Well all that I can do for you is give a step by step guide to locate your problem, but after that you'll have to fix that problem yourself.
step 1: Use dd to put rasbian-lite image on your card. Can you boot it? If not, choose another card. If yes, then it does not matter your card is 32G.
step 2: If you can boot with rasbian, then change kernel8.img to a vanilla bare metal app. The binaries in my repo were tested and known to be working (use the font tutorial for example). Does it boot after that? If not, then you're doing something wrong and messing up your card. Repeat this step until you can boot it. Mount the first partition of your card, and remove every kernel*.img files, then copy kernel8.img in the root directory. Make sure you don't touch bootcode.bin, start.elf and fixup.dat, and that config.txt is empty (all lines commented out or simply delete the file). Unmount (wait until it's synced properly).
step 3: Finally put your kernel8.img on the card. Can you boot it? If the first 2 steps worked (should), but not this one, then you'll know the problem is in your code for sure, and not in your environment. You can also rule out faulty RPi.
step 4: Debug your code in qemu. Generate an assembly reference for your code and compare it to qemu's "-d in_asm" output. Once your code is running perfectly in qemu, repeat step 3. https://www.systutorials.com/240/generate-a-mixed-source-and-assembly-listing-using-gcc/
Good luck!
"the whole kernel hangs when the line partitionlba=((unsigned int)((unsigned long)&_end+0x1C6));"

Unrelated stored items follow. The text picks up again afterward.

Relaxed crystal structures

KCaBr3 (Cmcm), relaxed in PBE:
{"group": "Cmcm", "cell": {"a": 4.309, "b": 14.444, "c": 10.843}, "sites": [["K", "4c", 0, 0.2551, 0.25], ["Ca", "4a", 0, 0, 0], ["Br", "4c", 0, 0.9286, 0.25], ["Br", "8f", 0, 0.632, 0.0559]]}

CaBrCl (Pmn21), relaxed in PBE:
{"group": "Pmn2_1", "cell": {"a": 4.293, "b": 6.563, "c": 6.736}, "sites": [["Ca", "2a", 0, 0.7309, 0], ["Br", "2a", 0, 0.0401, 0.3144], ["Cl", "2a", 0, 0.4632, 0.6792]]}

CaBrCl (Cmmm), relaxed in PBE:
{"group": "Cmmm", "cell": {"a": 9.066, "b": 9.794, "c": 4.287}, "sites": [["Ca", "2a", 0, 0, 0], ["Ca", "2c", 0.5, 0, 0.5], ["Br", "4i", 0, 0.3005, 0], ["Cl", "4h", 0.1941, 0, 0.5]]}

CaBrCl (P2/m), relaxed in PBE:
{"group": "P2/m", "cell": {"a": 7.29, "b": 4.211, "c": 7.22, "beta": 72.22}, "sites": [["Ca", "1a", 0, 0, 0], ["Ca", "1e", 0.5, 0.5, 0], ["Br", "2m", 0.2641, 0, 0.2353], ["Cl", "2n", 0.7728, 0.5, 0.1944]]}

CaBrCl (P21/c), relaxed in PBE:
{"group": "P2_1/c", "cell": {"a": 7.037, "b": 8.412, "c": 7.292, "beta": 92.33}, "sites": [["Ca", "4e", 0.0021, 0.6252, 0.7446], ["Br", "4e", 0.2298, 0.6204, 0.0896], ["Cl", "4e", 0.1905, 0.1288, 0.0934]]}

TlCaBr3 (Cmcm), relaxed in PBE:
{"group": "Cmcm", "cell": {"a": 4.311, "b": 14.491, "c": 10.953}, "sites": [["Tl", "4c", 0, 0.2612, 0.25], ["Ca", "4a", 0, 0, 0], ["Br", "4c", 0, 0.9317, 0.25], ["Br", "8f", 0, 0.6317, 0.05]]}

CaBrCl (F-43m), relaxed in PBE:
{"group": "F-43m", "cell": {"a": 11.872}, "sites": [["Ca", "16e", 0.1274, 0.1274, 0.1274], ["Br", "16e", 0.8811, 0.8811, 0.8811], ["Cl", "16e", 0.3598, 0.3598, 0.3598]]}

CaBrCl (P21/c), relaxed in PBE:
{"group": "P2_1/c", "cell": {"a": 6.979, "b": 7.079, "c": 7.315, "beta": 100.7}, "sites": [["Ca", "4e", 0.2666, 0.0528, 0.1939], ["Cl", "4e", 0.0632, 0.3257, 0.3504], ["Br", "4e", 0.4332, 0.7569, 0.4818]]}

CaIBr (P21/c), relaxed in PBE:
{"group": "P2_1/c", "cell": {"a": 7.757, "b": 8.816, "c": 7.645, "beta": 94.19}, "sites": [["Ca", "4e", 0.003, 0.6255, 0.7427], ["I", "4e", 0.2389, 0.6184, 0.0977], ["Br", "4e", 0.1901, 0.13, 0.1006]]}

Relaxed structures: RbKLi2Se2

In RbKLi2Se2, every Li atom was replaced by Na or Ag. Each began in the structure of RbKLi2Se2, and the atoms and the lattice relaxed within its symmetry.

RbKLi2Se2 (P4mm), relaxed in PBEsol+D3(BJ)-ATM (our DFT code):
{"group": "P4mm", "cell": {"a": 4.418, "c": 7.177}, "sites": [["K", "1b", 0.5, 0.5, 0.3168], ["Li", "2c", 0, 0.5, 0.6525], ["Rb", "1a", 0, 0, 0.9997], ["Se", "1a", 0, 0, 0.4634], ["Se", "1b", 0.5, 0.5, 0.8396]]}

RbKLi2Se2 (P4mm), relaxed in r2SCAN+rVV10 (our DFT code):
{"group": "P4mm", "cell": {"a": 4.526, "c": 7.337}, "sites": [["K", "1b", 0.5, 0.5, 0.3196], ["Li", "2c", 0, 0.5, 0.6524], ["Rb", "1a", 0, 0, 0.9982], ["Se", "1a", 0, 0, 0.4646], ["Se", "1b", 0.5, 0.5, 0.8372]]}

RbKLi2Se2 (P4mm), relaxed in vdW-DF-C09 (SIESTA):
{"group": "P4mm", "cell": {"a": 4.515, "c": 7.303}, "sites": [["K", "1b", 0.5, 0.5, 0.3191], ["Li", "2c", 0, 0.5, 0.6524], ["Rb", "1a", 0, 0, 0.9973], ["Se", "1a", 0, 0, 0.4614], ["Se", "1b", 0.5, 0.5, 0.8419]]}

RbKNa2Se2 (P4mm), relaxed in PBEsol+D3(BJ)-ATM (our DFT code):
{"group": "P4mm", "cell": {"a": 4.659, "c": 7.652}, "sites": [["K", "1b", 0.5, 0.5, 0.3021], ["Na", "2c", 0, 0.5, 0.6538], ["Rb", "1a", 0, 0, 0.0061], ["Se", "1a", 0, 0, 0.4353], ["Se", "1b", 0.5, 0.5, 0.8734]]}

RbKNa2Se2 (P4mm), relaxed in TM (VASP):
{"group": "P4mm", "cell": {"a": 4.739, "c": 7.794}, "sites": [["K", "1b", 0.5, 0.5, 0.3053], ["Na", "2c", 0, 0.5, 0.653], ["Rb", "1a", 0, 0, 0.0049], ["Se", "1a", 0, 0, 0.4391], ["Se", "1b", 0.5, 0.5, 0.8693]]}

RbKAg2Se2 (P4mm), relaxed in PBEsol (VASP):
{"group": "P4mm", "cell": {"a": 4.491, "c": 7.805}, "sites": [["Ag", "2c", 0, 0.5, 0.6518], ["K", "1b", 0.5, 0.5, 0.3248], ["Rb", "1a", 0, 0, 0.9974], ["Se", "1a", 0, 0, 0.4438], ["Se", "1b", 0.5, 0.5, 0.855]]}

RbKAg2Se2 (P4mm), relaxed in PBEsol+D3(BJ)-ATM (our DFT code):
{"group": "P4mm", "cell": {"a": 4.391, "c": 7.655}, "sites": [["Ag", "2c", 0, 0.5, 0.6519], ["K", "1b", 0.5, 0.5, 0.3155], ["Rb", "1a", 0, 0, 0.0034], ["Se", "1a", 0, 0, 0.4385], ["Se", "1b", 0.5, 0.5, 0.8633]]}

RbKAg2Se2 (P4mm), relaxed in r2SCAN+rVV10 (our DFT code):
{"group": "P4mm", "cell": {"a": 4.524, "c": 7.779}, "sites": [["Ag", "2c", 0, 0.5, 0.6519], ["K", "1b", 0.5, 0.5, 0.3208], ["Rb", "1a", 0, 0, 0.9991], ["Se", "1a", 0, 0, 0.44], ["Se", "1b", 0.5, 0.5, 0.8607]]}

RbKAg2Se2 (P4mm), relaxed in TM (VASP):
{"group": "P4mm", "cell": {"a": 4.488, "c": 7.831}, "sites": [["Ag", "2c", 0, 0.5, 0.6519], ["K", "1b", 0.5, 0.5, 0.3249], ["Rb", "1a", 0, 0, 0.9971], ["Se", "1a", 0, 0, 0.4394], ["Se", "1b", 0.5, 0.5, 0.8594]]}

RbKAg2Se2 (P4mm), relaxed in vdW-DF-C09 (SIESTA):
{"group": "P4mm", "cell": {"a": 4.486, "c": 7.695}, "sites": [["Ag", "2c", 0, 0.5, 0.6516], ["K", "1b", 0.5, 0.5, 0.3217], ["Rb", "1a", 0, 0, 0.9977], ["Se", "1a", 0, 0, 0.4363], ["Se", "1b", 0.5, 0.5, 0.8655]]}

Relaxed structures: VPt8

In VPt8, every Pt atom was replaced by Cu or Ag. Each began in the structure of VPt8, and the atoms and the lattice relaxed within its symmetry.

VAg8 (I4/mmm), spin-polarized, relaxed in PBEsol (VASP):
{"group": "I4/mmm", "cell": {"a": 8.585, "c": 4.042}, "sites": [["Ag", "8h", 0.1655, 0.1655, 0.5], ["Ag", "8i", 0, 0.332, 0], ["V", "2a", 0, 0, 0]]}

VAg8 (I4/mmm), held on the lattice of VPt8, spin-polarized, relaxed in r2SCAN (VASP):
{"group": "I4/mmm", "cell": {"a": 8.341, "c": 3.882}, "sites": [["Ag", "8h", 0.1657, 0.1657, 0.5], ["Ag", "8i", 0, 0.3324, 0], ["V", "2a", 0, 0, 0]]}

VAg8 (I4/mmm), held on the lattice of VPt8, spin-polarized, relaxed in PBEsol (VASP):
{"group": "I4/mmm", "cell": {"a": 8.281, "c": 3.86}, "sites": [["Ag", "8h", 0.1653, 0.1653, 0.5], ["Ag", "8i", 0, 0.332, 0], ["V", "2a", 0, 0, 0]]}

Relaxed surfaces of As2S3 (P21/c)

Miller indices refer to the conventional cell with roughly a = 4.3 Å, b = 9.6 Å, c = 12.2 Å, beta = 109.8°. A slab's termination, or an adsorbate's site, needn't be the most stable one. Unless it was free, the lattice is the bulk crystal's, which may come from another functional.

A (010) slab (16 As and 24 S atoms), relaxed in r2SCAN+rVV10:
40
Lattice="4.1013 0 0 -0.0947 11.3847 0 0 0 30.7131" pbc="T T F"
S 0.044 9.576 6.661
S 0.105 4.594 6.785
As 1.477 11.194 7.36
As 1.556 2.988 7.49
S 2.273 7.07 7.669
S 0.265 1.371 8.458
As 3.585 5.538 8.738
As 3.569 8.686 8.662
S 2.091 10.275 9.32
S 2.155 3.903 9.475
S 1.894 7.457 11.488
S 1.945 1.118 11.69
As 0.458 5.838 12.229
As 0.468 2.692 12.377
S 3.764 10.004 12.506
S 1.762 4.312 13.354
As 2.473 8.383 13.485
As 2.552 0.145 13.627
S 3.952 6.807 14.168
S 3.987 1.765 14.373
S 0.019 9.62 16.34
S 0.054 4.578 16.545
As 1.455 11.24 17.086
As 1.534 3.002 17.228
S 2.245 7.073 17.36
S 0.242 1.38 18.207
As 3.539 8.693 18.336
As 3.548 5.547 18.484
S 2.061 10.267 19.023
S 2.112 3.928 19.225
S 1.851 7.482 21.239
S 1.915 1.11 21.393
As 0.422 5.846 21.975
As 0.438 2.699 22.051
S 3.742 10.014 22.255
S 1.733 4.315 23.044
As 2.451 8.396 23.223
As 2.53 0.191 23.353
S 3.902 6.791 23.928
S 3.963 1.808 24.052

A (010) slab (24 As and 36 S atoms), relaxed in r2SCAN+rVV10 with the first 22 atoms held:
60
Lattice="4.1013 0 0 -0.0947 11.3847 0 0 0 40.0399" pbc="T T F"
S 4.037 1.727 14.446
S -0.03 9.658 16.267
S 0.003 4.551 16.458
As 1.417 11.252 17.012
As 1.493 3.005 17.142
S 2.22 7.08 17.254
S 0.216 1.388 18.122
As 3.496 8.697 18.234
As 3.515 5.56 18.365
S 2.006 10.243 18.918
S 2.068 3.966 19.11
S 1.939 7.419 20.93
S 2.001 1.141 21.122
As 0.492 5.825 21.675
As 0.51 2.688 21.806
S 3.79 9.997 21.918
S 1.787 4.304 22.786
As 2.513 8.38 22.898
As 2.59 0.132 23.028
S 4.004 6.834 23.582
S 4.037 1.727 23.773
S -0.03 9.658 25.594
S 0.064 9.595 6.674
S 0.129 4.615 6.8
As 1.497 11.212 7.373
As 1.578 3.007 7.505
S 2.296 7.089 7.68
S 0.286 1.39 8.472
As 3.59 8.705 8.676
As 3.605 5.558 8.752
S 2.113 10.295 9.334
S 2.181 3.917 9.49
S 1.936 7.439 11.469
S 1.983 1.13 11.729
As 0.504 5.822 12.228
As 0.498 2.682 12.449
S 3.803 10.005 12.488
S 1.805 4.311 13.384
As 2.511 8.38 13.46
As 2.596 0.123 13.645
S 3.992 6.813 14.152
S 0.014 4.572 25.888
As 1.411 11.261 26.395
As 1.495 3.005 26.579
S 2.202 7.073 26.656
S 0.204 1.38 27.552
As 3.509 8.703 27.591
As 3.502 5.563 27.812
S 2.024 10.255 28.311
S 2.071 3.946 28.571
S 1.826 7.467 30.55
S 1.894 1.089 30.706
As 0.401 5.827 31.288
As 0.416 2.68 31.364
S 3.72 9.995 31.568
S 1.71 4.295 32.36
As 2.429 8.378 32.535
As 2.51 0.172 32.667
S 3.877 6.77 33.24
S 3.942 1.79 33.366
Relaxed structures: Mn2Pt2Ni7

In Mn2Pt2Ni7, a fraction x of the Mn atoms was replaced by Fe. Every composition used one cell of 11 atoms with 2 of these sites, and the atoms and the lattice relaxed.

Mn2Pt2Ni7 (C2/m), spin-polarized, relaxed in r2SCAN (VASP):
{"group": "C2/m", "cell": {"a": 8.152, "b": 3.648, "c": 9.315, "beta": 105.27}, "sites": [["Mn", "4i", 0.1325, 0.5, 0.4483], ["Ni", "2a", 0, 0, 0], ["Ni", "4i", 0.0428, 0.5, 0.8111], ["Ni", "4i", 0.0902, 0, 0.6391], ["Ni", "4i", 0.1862, 0, 0.2803], ["Pt", "4i", 0.2267, 0.5, 0.0989]]}

MnFePt2Ni7 (Cm), spin-polarized, relaxed in PBEsol (VASP):
{"group": "Cm", "cell": {"a": 8.055, "b": 3.59, "c": 9.149, "beta": 105.28}, "sites": [["Fe", "2a", 0.1328, 0.5, 0.4505], ["Mn", "2a", 0.3672, 0, 0.5479], ["Ni", "2a", 0, 0, 0.0002], ["Ni", "2a", 0.0428, 0.5, 0.8093], ["Ni", "2a", 0.0911, 0, 0.6299], ["Ni", "2a", 0.1797, 0, 0.2845], ["Ni", "2a", 0.318, 0.5, 0.7154], ["Ni", "2a", 0.4107, 0.5, 0.3701], ["Ni", "2a", 0.4577, 0, 0.192], ["Pt", "2a", 0.2271, 0.5, 0.1006], ["Pt", "2a", 0.2731, 0, 0.8995]]}

Fe2Pt2Ni7 (C2/m), spin-polarized, relaxed in r2SCAN (VASP):
{"group": "C2/m", "cell": {"a": 8.091, "b": 3.623, "c": 9.154, "beta": 105.02}, "sites": [["Fe", "4i", 0.132, 0.5, 0.4529], ["Ni", "2a", 0, 0, 0], ["Ni", "4i", 0.0428, 0.5, 0.8072], ["Ni", "4i", 0.0926, 0, 0.629], ["Ni", "4i", 0.1783, 0, 0.2868], ["Pt", "4i", 0.2267, 0.5, 0.1014]]}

Now I know, it's caused by a gcc 7.3.0 optimisation bug. I've provided a workaround. Just for the records, accessing bpb->nr and bpb->spc also affected, and shifting and masking does not work any more.
I am running gcc 7.2* and shifting and masking works. Your solution on the pi forums works as you said I was just shifting the wrong way.
Yeah, but it won't work with 7.3.0. That's why I'm suggesting now another workaround. Take a look at fat.c, this one works with 7.2.0 and 7.3.0 as well. I like to avoid compiler version specific solutions (I did not know until yesterday that shifting and masking was one). if you ever pick up the project again (let's say a year from now) those solutions could give you some sleepless nights.
I have localised the bug to the fat_getpartition() function the whole kernel hangs when the line partitionlba=*((unsigned int*)((unsigned long)&_end+0x1C6)); is reached I have tried a few things to try and fix it however all of it has been unsuccessful.